Recently, cups of coffee in hand, I asked my husband what weighs on him the most in ministry right now. “Lack of engagement,” was his answer, and by that he is referring to all of those who would say Fellowship Bible Church is their church, but are content to come only once or twice a month. From what I understand this trend is very common, and in fact young people today would define this once or twice a month attendance as “regular.” But of course we long for more for our people, that they would receive more regular teaching, be building deeper relationships with others, but more than that, that they would just be hungry. We long that their hunger for the Word of God and fellowship would drive their priorities.

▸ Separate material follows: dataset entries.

Calculated properties

Task: estimate the r2SCAN+rVV10 result for the rock salt-type TiC (110)–Ag (111) interface.
Answer: spacing 2.12 Å

Q: What does r2SCAN+rVV10 with HSE06 band edges give for a tetragonal CuAl2 (110) contact on rhombohedral Ga2O3 (0001) (remark: this method failed a lab check: a barrier's change between two metals on one substrate)?
A: The electron barrier is -0.0328 eV and the hole barrier is 4.67 eV.

Task: estimate the HSE06 with spin-orbit coupling where it matters, averaged at 300 K, over all directions result for chalcopyrite AlAs2Ga.
Answer: mean hole mass in HSE06 0.46 mₑ

Q: What does r2SCAN+rVV10 give for Cmcm ZrTe5(021) on F-43m BAs(110)?
A: The shortest distance across is 2.24 Å and the interface dipole is -0.0561 eV.

Task: estimate the r2SCAN+rVV10 with HSE06 band edges result for single-layer SnS/Ru (0001) (remark: the sheet didn't stay whole; this method failed a lab check: a barrier's change between two contacts, against spectra).
Answer: electron barrier 0.880 eV and hole barrier 1.26 eV

Task: estimate the r2SCAN+rVV10 with HSE06 band edges result for Pm-3m FeRh(100) on P63/mmc SrAgP(10-10) (remark: this method failed a lab check: a barrier's change between two metals on one substrate).
Answer: electron barrier 1.03 eV and hole barrier -0.0848 eV

Q: What does r2SCAN+rVV10 with HSE06 band edges give for a 1T'-MoTe2 (001) contact on enargite Cu3AsS4 (010) (remark: this method failed a lab check: a barrier's change between two metals on one substrate)?
A: The electron barrier is 0.342 eV and the hole barrier is 0.628 eV.

Q: What does r2SCAN+rVV10 with HSE06 band edges give for zinc-blende ZnTe (110)/orthorhombic Ca2SiO4 (100)?
A: The valence offset (film less substrate) is 2.31 eV and the conduction offset (film less substrate) is -1.59 eV.

Task: estimate the r2SCAN+rVV10 result for P-6m2 WN(0001) on Pmc21 ScAlN2(100) [wurtzite (11-20)] (remark: this method failed a lab check: work of separation).
Answer: work of separation 3.91 J/m²

Task: estimate the r2SCAN+rVV10 result for a NaTl-type LiGa (100)/α-Pt2Si (100) junction.
Answer: work of separation 2.52 J/m², shortest distance across 2.45 Å and contact potential -1.64 eV

Q: What does r2SCAN+rVV10 give for a fcc Pt (100)/tetragonal Hf5Te4 (110) junction, fit 2?
A: The work of separation is 2.99 J/m², the shortest distance across is 2.54 Å and the contact potential is 2.37 eV.

Q: What does r2SCAN+rVV10 with HSE06 band edges give for cubic GeTe (100)/orthorhombic Pb2OClF (001), fit 2?
A: The valence offset (film less substrate) is 3.18 eV and the conduction offset (film less substrate) is 0.125 eV.

Q: What does r2SCAN+rVV10 give for a tetragonal Hf3Si2 (100)/fcc Cu (110) junction, fit 3?
A: The work of separation is 3.80 J/m², the shortest distance across is 2.35 Å and the contact potential is -1.16 eV.

Q: What does r2SCAN+rVV10 with HSE06 band edges give for a fcc Cu (100) contact on rhombohedral NdAlO3 (11-20) (remark: this method failed a lab check: a barrier's change between two metals on one substrate; 4f levels left out)?
A: The electron barrier is 1.82 eV and the hole barrier is 3.85 eV.

Q: What does HSE06 with spin–orbit coupling give for the junction between In0.625Ga0.375As0.5625Sb0.4375 and GaSb, pseudomorphic on InAs(110)?
A: The electron barrier from the first layer into the second is 0.633 eV, the hole barrier from the first layer into the second is -0.245 eV, the theoretical first layer's gap is 0.232 eV and the theoretical second layer's gap is 0.619 eV.

Q: What does r2SCAN+rVV10 with HSE06 band edges give for a hexagonal Ru (0001) contact on orthorhombic Rb2PtS2 (011) (remark: this method failed a lab check: a barrier's change between two metals on one substrate)?
A: The electron barrier is 0.404 eV and the hole barrier is 2.01 eV.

As a third generation pastor’s wife who only missed a Sunday for sickness in my growing up years, it’s easy for me to point out the problems with modern church attendance—but the culture around me isn’t my standard, the Word of God is. And when I open the Word, my own lack of hunger makes me wince. Job 23:12 lands hard, “I have not departed from the commandment of his lips; I have treasured the words of his mouth more than my portion of food.” I am so not with Job on this one. If I miss a meal my stomach burns and growls, my thinking gets fuzzy, and I know I have to get food to keep going. Three times a day–at least–I know I am in need and that there is only one solution. That kind of desperation, that “l have to get some now” attitude is not often reflected in my hunger for the Word of God. Not that I need to be curled up in my favorite chair with my Bible three times a day, but that I have a heart that recognizes its need for constant nourishment.
Really, no season of life keeps me from meditating on the Word and moment-by-moment prayer, no matter how much my dark heart would try to convince me otherwise. I have been through intensely busy seasons of around the clock work in the last few years, and somehow, I have always managed to feed myself physically. In Deuteronomy 8:3, Moses says that God purposely caused the Israelites to hunger, and then gave them manna, so that, “he might make you know that man does not live by bread alone, but man lives by every word that comes from the mouth of the Lord.” Every stomach rumble is ordained by God to remind me of my need for spiritual food, not just physical food. This is God’s gracious pursuit of me, and all that remains for me is to pick up the food and eat. Why would I turn from offered nourishment? Matthew 5:6 offers, “Blessed are those who hunger and thirst for righteousness, for they shall be satisfied.”
This deep hunger and soul satisfaction, I want it for me and I want it for my church family, so I pray, “Lord, make us all a hungry people today.”
Thank you for your post! It is exactly what I needed this evening.
I really appreciated this, Sarah! So true and convicting! No matter how busy I am, I for sure always feed my body!